Let's start by finding the time it takes for the ball to reach its maximum height. We know that the initial velocity of the ball (u) is 12 m/s, and the acceleration due to gravity (g) is -9.80 m/s^2 (negative because it's directed downwards). The final velocity at maximum height (v) will be 0 m/s because the ball momentarily stops before reversing direction.
We can use the equation v = u + gt, where:
v = 0 m/s (final velocity)
u = 12 m/s (initial velocity)
g = -9.80 m/s^2 (acceleration due to gravity)
t = time taken
Rearranging the equation to solve for t, we have:
t = (v - u) / g
Substituting the given values:
t = (0 - 12) / -9.80
t = 12 / 9.80
t ≈ 1.22 seconds
So, it takes approximately 1.22 seconds for the ball to reach its maximum height.
Next, let's determine the maximum height (vertical displacement) of the ball.

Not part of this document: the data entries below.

According to ML-r²SCAN, ZrRu6Ga6 (space group #71) has a predicted band gap of 0.0 eV.
According to ML-HSE06 + SOC, In0.1875Al0.75Ga0.0625N/AlN on In0.1875Al0.8125N(10−10) (remark: this method failed a lab check) has a barrier height for holes going from In0.1875Al0.75Ga0.0625N to AlN of 0.4 eV.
Sr5In2Bi (space group #140) by ML-r2SCAN+rVV10 => elastic shear modulus 16.3 GPa
amorphous (SiO₂)₀.₉₅₃(La₂O₃)₀.₀₄₇ by ML-HSE06 (remark: a learned potential made the glass) => estimated energy gap including band tails 6.06 eV
Ta4GeCo (space group #97) by ML-r2SCAN => ω_p 2.65 eV
Zn2HgTeSe2 (space group P42/nmc), (103) surface by ML-r2SCAN+rVV10 => ionization potential 5.57 eV
SrCuMg(PO4)2 (space group #2), vanadium substitutional on Cu by ML-HSE06 (remark: further charges may be stable) => ε(0/-) − E_v 4.15 eV
La2Be2SiO7 (space group C2/c), interstitial O by ML-r2SCAN with HSE06 band edges (remark: further charges may be stable) => ε(0/-) − E_v 2.72 eV
Zn7In2Ga7Au3 (space group #62) by ML-r2SCAN => ω_p 5.16 eV
Hf2TeH2SeCl2 (space group #160) by ML-r2SCAN+rVV10 => CBM effective mass 0.80 mₑ
TiSi2O5 (space group P1) by ML-r2SCAN => bulk modulus 55 GPa
In0.75Al0.1875Ga0.0625As0.5P0.5/InAsP (P content 81.25%) heterojunction on InP(110) by ML-HSE06+SOC (remark: this method failed a lab check) => conduction band lineup (InAs0.1875P0.8125 measured from In0.75Al0.1875Ga0.0625As0.5P0.5) -0.09 eV
BP(111)B deposited on SrO2(001) by ML-r2SCAN+rVV10 with HSE06 band edges => valence band lineup (BP measured from SrO2) 0.69 eV
RbIn (space group R-3m), (01-111) surface by ML-r2SCAN => surface energy γ 0.18 J/m²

Learned estimates of DFT results (not calculations).

amorphous Si83Zn11Mg6 oxide by ML-r2SCAN meta-GGA (remark: a learned potential made the glass) -> static relative permittivity 4.68
amorphous As27Sc20Te53 by ML-r²SCAN+rVV10 (remark: a learned potential made the glass) -> gravimetric density 5.07 g/cm^3
amorphous aluminum lanthanum silicon oxide (Al$_{0.78}$La$_{0.19}$Si$_{0.03}$O$_{1.515}$) by an ML model of a learned potential -> specific mass 3.75 g/cm^3
Sr$_3$Ca$_2$Ag in P$\bar{1}$, no. 2, (10$\bar{2}$) face by ML-r2SCAN meta-GGA -> surface energy σ 0.42 J m-2
junction between Ca$_{0.5}$Pb$_{0.5}$TiO$_3$ and KTa$_{0.5}$Nb$_{0.5}$O$_3$ on BaTiO$_3$(001) by an ML model of a dielectric-dependent hybrid+SOC (remark: this method failed a lab check) -> valence band offset of Ca$_{0.5}$Pb$_{0.5}$TiO$_3$ with respect to KTa$_{0.5}$Nb$_{0.5}$O$_3$ 1.23 eV
Li4Ga2N in I41/amd by ML-r2SCAN meta-GGA -> bulk elastic modulus 53 GPa
tetragonal IrO$_2$ (100) on a rhombohedral MoS$_2$ (0001) substrate by ML-r²SCAN+rVV10 with HSE06 band edges (remark: this method failed a lab check) -> electron injection barrier 1.10 eV
Rb2(NH3)2C2 in C2/m, neutral N vacancy, N-rich by ML-r2SCAN meta-GGA -> energy of formation 2.01 eV
Pd (111)/Si$_3$N$_4$ (10$\bar{1}$0) (α-silicon nitride type) by ML-r²SCAN+rVV10 (remark: this method failed a lab check) -> separation work 2.45 J m-2
AgScIn$_2$O$_8$·2H$_2$O in P$\bar{1}$, no. 2 by ML-r2SCAN meta-GGA -> static k value 11.6
Mg3BiSb in P3m1 by ML-GW (G0W0@HSE06) -> predicted electronic band gap 0.76 eV
LuCo$_2$ in Fd$\bar{3}$m, no. 227 by ML-r²SCAN, quasi-harmonic to first order -> direction-averaged linear expansion coefficient α$_L$(300 K) computed with the r2SCAN functional 15.2 10⁻⁶/K
Ag in Fm-3m, dilute Ge solute by ML-r2SCAN meta-GGA -> solution enthalpy referenced to the pure solute element 0.46 eV
AlAs in F$\bar{4}$3m, no. 216, holmium atom occupying an aluminum lattice site (Ho$_{\mathrm{Al}}$), in the growth regime where the defect forms most readily by ML-r²SCAN with HSE06 band edges (remark: further charges may be stable) -> formation energy with the Fermi level at midgap 2.01 eV
Ta in Im$\bar{3}$m, no. 229, Ag as a dilute alloying solute by ML-r2SCAN meta-GGA -> solution enthalpy referenced to the pure solute element 1.00 eV
Zn$_3$Ni$_7$Bi$_2$Mo$_3$P$_9$ in R$\bar{3}$m, no. 166 by ML-r²SCAN+rVV10 -> predicted electronic band gap 0.00 eV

We can use the equation s = ut + 0.5gt^2, where:
s = vertical displacement (maximum height)
u = 12 m/s (initial velocity)
t = 1.22 seconds (time taken)
g = -9.80 m/s^2 (acceleration due to gravity)
Substituting the given values:
s = (12)(1.22) + 0.5(-9.80)(1.22)^2
s ≈ 7.41 meters
Therefore, the maximum vertical displacement of the ball is approximately 7.41 meters.